Mexico recorded 34,523 murders in 2020 -- a slight decrease compared to 2019 in a country that has been wracked by drug cartel violence, official preliminary figures showed Thursday.
President Andres Manuel Lopez Obrador said "progress has been made" but admitted more work still needed to be done.
Security Undersecretary Ricardo Mejia described it as Mexico's first decrease in homicides since 2014.
The figures presented Thursday contain data from state prosecutors as of December 30 and an average was estimated for the last day of the year, said Mejia.
The overall number of murders was a 0.4 percent decrease compared to 2019, according to the statistics from public security authorities.
The homicide rate per 100,000 inhabitants was 27.01, a decrease of 1.3 percent compared to 2019.
Lopez Obrador, who took office two years ago, said violence linked to drug trafficking that has roiled the country for more than a decade remains one of the main concerns of Mexicans.
November was the least violent month since Lopez Obrador took office and it is estimated that December will end with a lower number of homicides.

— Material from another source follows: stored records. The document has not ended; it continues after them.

DFT results

a-InGaZnO4, O atom (bonded to 1 In and 2 Ga at 1.82 to 2.19 Å), quenched sample no. 7, free of defects / LAK on r2SCAN geometries (remark: such values missed their lab check; a learned potential made the glass) / quadrupole coupling C_Q of ¹⁷O: 4.63 MHz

formula & space group & case & observed & method & remark & result \\
\hline
cotunnite-type magnesium hydride & - & - & MgH2 (P42/mnm): refractive index = 1.96 (at 589 nm, greatest principal value) & HSE06+BSE & - & binding energy of the lowest direct exciton 0.360 eV; refractive index at 589 nm with excitons 2.495 \\
BaSrSeSO8 & P3m1 & - & - & HSE06+BSE & - & binding energy of the lowest direct exciton 2.276 eV; refractive index at 589 nm with excitons 1.662 \\
calcia (CaO) & - & +2% biaxial strain in the (110) plane & unstrained CaO (Fm-3m): refractive index = 1.837 (single crystal, at 589 nm, 298 K) & HSE06+BSE & - & binding energy of the lowest direct exciton 0.489 eV; energy of the lowest bright exciton 5.071 eV; refractive index at 589 nm with excitons 2.024 \\
cubic perovskite MgTlF$_3$ & - & - & - & HSE06+BSE & - & binding energy of the lowest direct exciton 0.564 eV; energy of the lowest bright exciton 4.710 eV; refractive index at 589 nm with excitons 1.995 \\
LuOF & R-3m & - & - & HSE06+BSE & doubtful & binding energy of the lowest direct exciton 0.888 eV; refractive index at 589 nm with excitons 1.892 \\
C$_2$F$_4$S$_2$ & P2$_1$/c, monoclinic & - & - & G0W0+BSE & - & binding energy of the lowest direct exciton 2.646 eV; energy of the lowest bright exciton 4.976 eV; refractive index at 589 nm with excitons 1.690 \\
Rb$_4$HClBr$_2$ & P2/m, monoclinic & -3% uniaxial strain along [001] & - & HSE06+BSE & - & binding energy of the lowest direct exciton 1.383 eV; energy of the lowest bright exciton 3.339 eV; refractive index at 589 nm with excitons 1.845 \\
Ba$_2$YSbO$_6$ & R-3, rhombohedral & on the lattice of Ba2BiSbO6 & - & HSE06+BSE & - & binding energy of the lowest direct exciton 0.707 eV; refractive index at 589 nm with excitons 2.048 \\
NaLiH4O2BrI & Pm & - & - & HSE06+BSE & - & binding energy of the lowest direct exciton 0.527 eV; energy of the lowest bright exciton 4.407 eV; refractive index at 589 nm with excitons 1.871 \\
RbMgTlF$_4$ & I4mm, tetragonal & +2.4% biaxial strain in the (001) plane & - & HSE06+BSE & - & binding energy of the lowest direct exciton 1.045 eV; energy of the lowest bright exciton 4.477 eV; refractive index at 589 nm with excitons 1.791 \\
tetragonal strontium dicarbide & I4/mmm, tetragonal & +2.4% biaxial strain in the (110) plane & - & HSE06+BSE & - & binding energy of the lowest direct exciton 0.756 eV; refractive index at 589 nm with excitons 1.981 \\
LuScB$_2$O$_6$ & R-3, rhombohedral & +0.5% uniaxial strain along [0001] & - & HSE06+BSE & doubtful & binding energy of the lowest direct exciton 0.993 eV; energy of the lowest bright exciton 5.586 eV; refractive index at 589 nm with excitons 1.914 \\
InCl$_2$Br & C2/m, monoclinic & +3% shear strain between [010] and [001] & - & HSE06+BSE & - & binding energy of the lowest direct exciton 1.290 eV; energy of the lowest bright exciton 3.455 eV; refractive index at 589 nm with excitons 2.013 \\
calcium scandate (CaSc$_2$O$_4$) & Cmcm, orthorhombic & - & - & G0W0+BSE & - & binding energy of the lowest direct exciton 0.582 eV; refractive index at 589 nm with excitons 2.017 \\
La$_2$TeSeO$_6$F$_2$ & P1, triclinic & - & - & HSE06+BSE & doubtful & binding energy of the lowest direct exciton 1.359 eV; energy of the lowest bright exciton 4.048 eV; refractive index at 589 nm with excitons 1.871 \\
CaGeF6 & Fm-3m & at 4 GPa & - & HSE06+BSE & - & binding energy of the lowest direct exciton 3.062 eV; energy of the lowest bright exciton 7.008 eV; refractive index at 589 nm with excitons 1.442 \\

crystal & case & theory & remark & quadrupole coupling C_Q of ⁷¹Ga [MHz] & field-gradient asymmetry η \\
\hline
amorphous InGaZnO4 of low density (5.53 g/cm³) & Ga atom (neighbours O at 1.83, 1.85 and 1.93 Å; H at 1.55 Å; nearest metal Ga at 2.73 Å; 1.55 Å from the defect) at an O vacancy holding one H (charge +1; as H on metal; the missing O was bonded to 3 In and 1 Ga; nearest metals Ga at 1.9 Å, In at 2.5 Å, In at 2.5 Å, In at 2.6 Å and Ga at 3.3 Å) & DFT (r2SCAN) & such values missed their lab check; a learned potential made the glass & -28.1 & 0.55 \\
Computed values

compound	case	theory	remark	result
H-covered Si(001)-2×1	reaction SnH4(g) + H* → SnH3* + H2(g) (exchange with a surface group; the molecule's Sn atom gives one of its own H atoms to the leaving group, and takes the surface's) at a surface Si atom, 2.36 nm² cell	ωB97M-V//r2SCAN+rVV10 with a CCSD(T) cluster correction	not checked against measurements	forward reaction barrier from the adsorbed state 2.18 eV; E<sub>TS</sub> − E(separated reactants) 1.87 eV; ΔE‡_rev (adsorbed products) 2.40 eV; energetic span of the reaction path, desorption included (largest rise from any state to a later one) 2.18 eV
otherwise H-passivated 4H-SiC(000-1) surface with bilayer-high steps	reaction NH2* → NH* + H* (decomposition of an adsorbed fragment; the group's H moves to a surface Si atom that is two bonds from its site) at two neighbouring atoms of a step's edge (Si-NH2 and bare Si), cell cross-section 2.62 nm² parallel to the surface	r2SCAN+rVV10	this method missed its lab check on barriers	E<sub>a</sub> 1.74 eV; reverse barrier 0.81 eV
α-cristobalite SiO2(101) with 4.9 single silanols per nm²	etch step (*NH)2(*O)SiF + H(g) → (*NH)(*O)SiHF + *NH• (H• breaking the Si-N back bond, from the Si side; NH in place of two of the site's O neighbours), 1.63 nm² cell	rev-vdW-DF2//r2SCAN+rVV10	r2SCAN+rVV10 missed its lab check on barriers; semilocal DFT tends to lower or remove radicals' barriers	intrinsic barrier from the adsorbed state 1.18 eV; E<sub>TS</sub> − E<sub>separated</sub> reactants 1.10 eV; maximum energy climb along the reaction path, from any state to a later one 1.18 eV
amorphous Al2O3 with 7.2 OH per nm²	reaction acetone → acetone* (bound by its C and its O), 1.11 nm² cell	HSE06-D3(BJ)//r2SCAN+rVV10	r2SCAN+rVV10 missed its lab check on barriers; a lower path may exist; includes a surface proton's move; one patch of a glass that a learned potential made; the slab has a lower form	transition-state energy relative to the adsorbed state 1.15 eV
amorphous Si<sub>3</sub>N<sub>4</sub>, surface groups: 4.3 NH<sub>2</sub>/nm² + 4.3 NH/nm²	reaction PhSH → SPh* + H* (by S-H scission, opening one of the surface's Si-N bonds; PhSH = benzenethiol), cell footprint 1.16 nm²	rev-vdW-DF2//r2SCAN+rVV10	r2SCAN+rVV10 missed its lab check on barriers; a lower path may exist; its edge-sharing tetrahedra may be unusually reactive; one patch of a glass that a learned potential made; the slab has a lower form	transition-state energy relative to the adsorbed state 0.67 eV; energy of the transition state with respect to the separated reactants -0.09 eV
otherwise clean Si(001)-2×1	reaction Cl* + H* → HCl(g) (recombinative desorption) at the two atoms of one dimer (Ge-Cl and Ge-H), 2.36 nm² cell	HSE06-D3(BJ)//r2SCAN+rVV10	r2SCAN+rVV10 missed its lab check on barriers	E<sub>a</sub> 1.66 eV; ΔE‡_rev (adsorbed products) 0.09 eV; energetic span of the reaction path, desorption included (largest rise from any state to a later one) 1.93 eV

First-principles data

Crystal  Symmetry  Case  Method  Work function Φ [eV]
ThSiSe  I4/mmm  (103) surface, ending in Se over Th  r2SCAN  3.9
Ho₂NiSn₆(110) slab  Cmmm  terminated by Sn over Ho  r2SCAN  4.1
ScSe₅(021) slab  Cmcm  terminated by half a plane of Se over Se  r2SCAN+rVV10  5.1
UCo₄B(101̄2) slab  P6/mmm  terminated by Co over CoB  r2SCAN  4.2
MnSn₂(110) slab  I4/mcm  terminated by Sn over 2 Mn  r2SCAN  4.2
W6Fe7  R-3m  (0001) surface, ending in 3 Fe over W  r2SCAN  4.9
HoMo6Se8  R-3  (01-12) surface, ending in Se over Se and Mo  r2SCAN  5.1
YPd2Sb  Fm-3m  (100) surface, ending in YSb over 2 Pd  r2SCAN  2.8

Cs₂AgBiCl₆ double perovskite | DFT-PBEsol | theoretical E_g (direct) 2.658 eV
InAl₄P₅ in R3m, under 4.5 GPa pressure | DFT-r2SCAN | min. optical phonon freq. at Γ (imag. as negative) 51.69 1/cm
Ta₂ZrV₂N₅ in P3m1 | DFT-PBEsol | compression modulus 321 GPa
YScCu₂Ge₂ in P3m1 | DFT-r2SCAN | calculated density 6.401 g cm⁻³ | ⟨d_NN⟩ 2.580 Å | unit-cell parameter a 4.177 Å | c 6.975 Å | average distance from the Cu site to its first coordination shell 2.563 Å
V₆AlZn in Amm2 | DFT-PBEsol | min. optical phonon freq. at Γ (imag. as negative) 91.45 1/cm | λ_e-ph 0.592 | electron mean free path (EMFP) at room temperature 1.886 nm
In₂Ga₄TeS₃Se₂ in Cm | rev-vdW-DF2 | electron effective mass 0.25 m0
CSi3 in P-6m2, +0.75% biaxial strain in the (0001) plane | PET-OMat-S (machine-learned potential) | min. optical phonon freq. at Γ (imag. as negative) -31.92 1/cm
TaNb₂S₆H₃ in Cm | r2SCAN+D3(BJ) | theoretical bandgap 1.97 eV
NbAuLi in Cmme, under 12 GPa pressure | WC | theoretical bandgap 0.00 eV
NbZn₂Ga in P4/mmm, -0.75% strain applied along the [100] axis | DFT-PBEsol | DOS near E_F (about ±0.2 eV) 0.214 states/eV per atom | Fermi velocity averaged over the Fermi surface 7.481 10⁵ m/s | energy relative to the unstrained structure 0.543 meV/atom | tension-positive uniaxial stress -1.532 GPa
Mg₂AlTaO₆ in Fm3̄m | DFT-r2SCAN | theoretical bandgap 2.47 eV
TaW₃Ru₂ in Cmm2 | DFT-HSE06 | theoretical bandgap 0.00 eV
Be₂CdZnSe₄ in P3m1 | GAM | electron effective mass 0.15 m0
ZnTe in P6₄22, shear strain of +4.5% between the [0001] and [11̄00] directions | DFT-r2SCAN (remark: without LO-TO splitting) | highest phonon wavenumber at q = 0 (without LO–TO splitting) 200 1/cm; vs measured: unstrained ZnTe (zinc blende, F-43m): highest zone-centre phonon = 177 cm⁻¹ (single crystal, 300 K, off-resonance Raman)
Ti₃Cu₄ in I4/mmm, -0.5% strain applied along the [001] axis | DFT-PBEsol | min. optical phonon freq. at Γ (imag. as negative) 116.2 1/cm
CuGeSbTe in R3m, +1.2% shear strain between [0001] and [11-20] | DFT-r2SCAN | ⟨d_NN⟩ 2.560 Å | distance from copper to the closest atom in its first coordination shell 2.535 Å | longest center-to-vertex distance in the Cu coordination polyhedron 2.553 Å
ErFe₂Si₂ in I4/mmm, biaxially strained by +1% in the (001) plane | MS-B86bl | spin polarisation near the Fermi level -75.99 % | maximum local spin moment 2.637 μ_B
La₄NiAl₃ in Pmm2 | r2SCAN+rVV10 | DOS near E_F (about ±0.2 eV) 0.938 states/eV per atom
InGa₄P₂As₃ in R3m, under 1 GPa pressure | DFT-HSE06 (remark: without LO-TO splitting) | highest phonon wavenumber at q = 0 (without LO–TO splitting) 383 1/cm
TiNbMoIr in F4̄3m | DFT-HSE06 (remark: without LO-TO splitting) | highest phonon wavenumber at q = 0 (without LO–TO splitting) 257 1/cm
V₃GaO₈ in Cm, -3.6% strain applied along the [010] axis | DFT-HSE06 | theoretical bandgap 1.85 eV
Zr₄C₂SbTe in P6̄m2 | DFT-r2SCAN | ρ(300 K) 37.3 μΩ·cm
InAlN₂ in R3m | AM05 | theoretical bandgap 0.59 eV; vs measured: Al0.5In0.5N (alloy, wurtzite, P63mc): optical gap = 2.56 eV (film, sputtered on sapphire, degenerate n-type 10^20-10^21 cm-3, Burstein-Moss shifted)
AgMnAlTe₃ in Cm | DFT-PBEsol (remark: not the ground state) | theoretical bandgap 0.15 eV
First-principles data

Crystal, Case, Functional, Shortest bond from adsorbate Mo to surface Mo [Å], Adsorbate Mo–Cl bond length [Å]
MoCl adsorbed on Mo(110) precovered with 7.1 N per nm², 1.12 nm² cell, rev-vdW-DF2, 2.67, 2.27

Q: What does r²SCAN+rVV10 give for Ca2Al3Ge (R-3m)?
A: The ΔEf is -0.42 eV atom⁻¹.

Q: What does r²SCAN+rVV10 give for Ta3Te4Se2 (C2/m)?
A: The net magnetization is 0.00 Bohr magnetons per atom.

Q: What does r²SCAN+rVV10 give for Ba4SnS5 (I4, #79)?
A: The computed E_gap is 2.05 eV.

Q: What does isotropic Eliashberg theory in r²SCAN give for ZrAsSe (P4/nmm) (spin-orbit: if heavy)?
A: The isotropic Migdal–Eliashberg critical temperature is 1.7 K.

Q: What does r²SCAN+rVV10 give for the (105) surface of β-BaZn2As2 (I4/mmm)?
A: The surface energy per unit area is 0.70 J/m².

Task: estimate the derived from perturbation theory for the dielectric response (r²SCAN) result for SbAsTe3 (C2/m, #12).
Answer: highest principal index of refraction 6.68 and average transverse effective charge of antimony 6.46 e

Q: What does r²SCAN+rVV10 give for padmaite (BiPdSe)?
A: The compression modulus is 92 GPa.

Q: What does r²SCAN+rVV10 give for Ge2Se3 (R-3m)?
A: The ΔEf is -0.20 eV atom⁻¹.

Task: estimate the DFT-r2SCAN result for ordered Sr0.5Ca0.5O2 (P4/mmm, #123).
Answer: net magnetization 0.00 Bohr magnetons per atom

Q: What does DFT-r2SCAN give for the (11-20) surface of K2BaBi3O9 (P-3m1)?
A: The surface energy per unit area is 1.01 J/m².

Task: estimate the r²SCAN+rVV10 result for Ti4C3S (P63/mmc, #194).
Answer: V/N 11.2 Å³/atom

Task: estimate the DFT-r2SCAN result for LiBa2Fe2N3 (C2/c).
Answer: density 5.26 g/cm3, formation energy ΔEcp relative to the most competing phases -58 meV per atom and cohesive energy 4.32 eV atom⁻¹

Task: estimate the the Bethe-Salpeter equation for an X-ray absorption spectrum (on r²SCAN's bands) result for AgPS (Pnma, #62).
Answer: σ_abs at the first S K-edge XAS peak (BSE) 0.26 Mb

Task: estimate the an optimally tuned hybrid (PBE-based) result for hexagonal Y2O2S (P-3m1).
Answer: tuned short-range Hartree–Fock exchange fraction 33.3 % and spread of the WF selected for tuning 2.20 Å²

Q: What does HSE06 with spin-orbit coupling where it matters, at 300 K give for ZnAl2O4 spinel?
A: The valence-band DOS effective mass md* from HSE06 is 8.29 m_0.

Task: estimate the DFT-r2SCAN result for Na4Zn3S5 (Pnma, #62).
Answer: computed E_gap 2.64 eV

Q: What does DFT-r2SCAN give for CsBiO2 (C2/c)?
A: The r2SCAN-BTE phonon thermal conductivity at 300 K, maximised over all directions is 2.32 W m⁻¹ K⁻¹.

Q: What does r²SCAN+rVV10 give for ZrMnSi (Pnma, #62)?
A: The T_vis (daylight, 10 nm thick film) is 22 %, the plasmonic figure of merit −ε′/ε″ at 633 nm is 0.00, the power reflection coefficient at 633 nm is 51 % and the polarization contrast in reflectance at 633 nm is 9 points.

Q: What does DFT-HSE06 give for Ba2BiH (P4/nmm, #129)?
A: The computed Eg^dir is 1.13 eV and the computed band gap with SOC is 0.56 eV.

Q: What does DFT-r2SCAN give for K2Zn3S4 (Ibam)?
A: The density is 3.26 g/cm3, the formation energy ΔEcp relative to the most competing phases is -4 meV per atom and the cohesive energy is 3.14 eV atom⁻¹.

Q: What does DFT-HSE06 give for calcite-type VBO3 (R-3c)?
A: The computed Eg^dir is 2.90 eV.

Q: What does r²SCAN, from the optical spectrum give for BaMg5Au3 (Cmcm, #63)?
A: The plasma frequency of the Drude term is 4.41 eV.

Task: estimate the isotropic Eliashberg theory in r²SCAN result for Hf2ZrC3 (P-3m1, #164).
Answer: isotropic Migdal–Eliashberg critical temperature 0.0 K

Q: What does r²SCAN, from the optical spectrum give for Co3AlSi5 (Imm2, #44)?
A: The plasma frequency of the Drude term is 5.93 eV.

Since the federal government launched a controversial military anti-drug operation in December 2006, more than 300,000 violent deaths have been recorded in Mexico, according to official figures that attribute most to organized crime activity.
Prior to becoming president, Lopez Obrador criticized the military operation, although as president he pushed for the creation of a National Guard made up of elements of the armed forces.
Opponents and critics of the president say security forces should be made up of civilians to safeguard human rights.